The pgd pointer is passed through the PUD and PMD levels, where it is
typecast down through the kernel layers to a pmd_t pointer, where it
becomes a 32-bit quantity. This results in only the _first_ level 1
pointer being dereferenced by kernel code to a 32-bit pmd_t quantity.
pmd_page_vaddr() converts this pmd_t quantity to a pte pointer (which
points at the software level 2 page tables, not the hardware page
tables.)

As an aside, my understanding of Linux's pgtable model differs from what you
describe. As I understand it, Linux's logical page table model has 5 levels
(pgd, p4d, pud, pmd, pte).
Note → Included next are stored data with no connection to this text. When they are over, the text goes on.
- non-crystalline (TiO<sub>2</sub>)<sub>0.74</sub>(SrO)<sub>0.26</sub>: an ML model of a learned potential density 4.42 g/cm3
- non-crystalline As<sub>36</sub>Se<sub>10</sub>S<sub>54</sub>: an ML model of a learned potential density 3.11 g/cm3
- a-Ga<sub>75</sub>Ge<sub>11</sub>Si<sub>14</sub>: an ML model of a learned potential density 4.61 g/cm3
- non-crystalline As<sub>39</sub>Te<sub>46</sub>Se<sub>15</sub>: an ML model of a learned potential density 5.15 g/cm3
- Sc–Y–O–N glass (26.8 at.% Sc, 16.4 at.% Y, 40.9 at.% O and 15.9 at.% N): an ML model of a learned potential density 4.34 g/cm3
- amorphous Sb57Y43 oxide: an ML model of a learned potential density 4.81 g/cm3
- non-crystalline Al<sub>0.47</sub>Si<sub>0.4</sub>La<sub>0.13</sub>O<sub>1.093</sub>N<sub>0.404</sub>: an ML model of a learned potential density 3.42 g/cm3
- amorphous Sb44Al37La11Y8 oxide: an ML model of a learned potential density 4.46 g/cm3
- non-crystalline (La<sub>2</sub>O<sub>3</sub>)<sub>0.32</sub>(Al<sub>2</sub>O<sub>3</sub>)<sub>0.242</sub>(SiO<sub>2</sub>)<sub>0.438</sub>: an ML model of a learned potential density 4.36 g/cm3
- non-crystalline (MgO)<sub>0.606</sub>(Al<sub>2</sub>O<sub>3</sub>)<sub>0.143</sub>(SiO<sub>2</sub>)<sub>0.251</sub>: an ML model of a learned potential density 2.79 g/cm3
- non-crystalline (Al<sub>2</sub>O<sub>3</sub>)<sub>0.58</sub>(Ta<sub>2</sub>O<sub>5</sub>)<sub>0.28</sub>(Ga<sub>2</sub>O<sub>3</sub>)<sub>0.14</sub>: an ML model of a learned potential density 4.80 g/cm3
- non-crystalline (Al<sub>2</sub>O<sub>3</sub>)<sub>0.566</sub>(SiO<sub>2</sub>)<sub>0.361</sub>(Y<sub>2</sub>O<sub>3</sub>)<sub>0.074</sub>: an ML model of a learned potential density 3.00 g/cm3
- non-crystalline (SiO<sub>2</sub>)<sub>0.649</sub>(Al<sub>2</sub>O<sub>3</sub>)<sub>0.264</sub>(Sc<sub>2</sub>O<sub>3</sub>)<sub>0.088</sub>: an ML model of a learned potential density 2.59 g/cm3
- non-crystalline (Al<sub>2</sub>O<sub>3</sub>)<sub>0.336</sub>(SiO<sub>2</sub>)<sub>0.54</sub>(La<sub>2</sub>O<sub>3</sub>)<sub>0.124</sub>: an ML model of a learned potential density 3.31 g/cm3
- non-crystalline Au<sub>5</sub>Te<sub>11</sub>Se<sub>84</sub>: an ML model of a learned potential density 4.46 g/cm3
- non-crystalline As<sub>12</sub>Sb<sub>6</sub>Te<sub>82</sub>: an ML model of a learned potential density 5.83 g/cm3
- non-crystalline Si<sub>0.46</sub>Sc<sub>0.46</sub>Ti<sub>0.08</sub>O<sub>1.287</sub>N<sub>0.322</sub>: an ML model of a learned potential density 3.19 g/cm3
- non-crystalline Si<sub>0.4</sub>Sc<sub>0.27</sub>Al<sub>0.26</sub>Y<sub>0.07</sub>O<sub>1.035</sub>N<sub>0.443</sub>: an ML model of a learned potential density 3.26 g/cm3
- amorphous Si85Ta15 oxynitride with 21% N: an ML model of a learned potential density 3.25 g/cm3
- non-crystalline Ge<sub>13</sub>As<sub>53</sub>S<sub>34</sub>: an ML model of a learned potential density 3.65 g/cm3
- non-crystalline Ge<sub>10</sub>S<sub>90</sub> (at.%): an ML model of a learned potential density 2.12 g/cm3
- non-crystalline Si<sub>35</sub>Te<sub>65</sub>: an ML model of a learned potential density 4.19 g/cm3
- non-crystalline Ga<sub>5</sub>Ge<sub>30</sub>Se<sub>9</sub>S<sub>56</sub>: an ML model of a learned potential density 2.92 g/cm3
- amorphous Y38Si31Al23Ti8 oxynitride with 36% N: an ML model of a learned potential density 3.97 g/cm3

If an arch doesn't support all 5 levels, then the
middle levels can be folded away (p4d first, then pud, then pmd). But the
core-mm still logically walks all 5 levels. So if the HW supports 2 levels,
those levels are (pgd, pte). But you are suggesting that arm exposes pmd and
pte, which is not what Linux expects? (Perhaps you call it the pmd in the arch,
but that is being folded and accessed through the pgd helpers in core code, I
believe?


So, as I'm now being told that the kernel wants to dereference the
pgd level despite the model I describe above, alarm bells are ringing.
I want full information please.


This is not new; the kernel already dereferences the pgd pointers.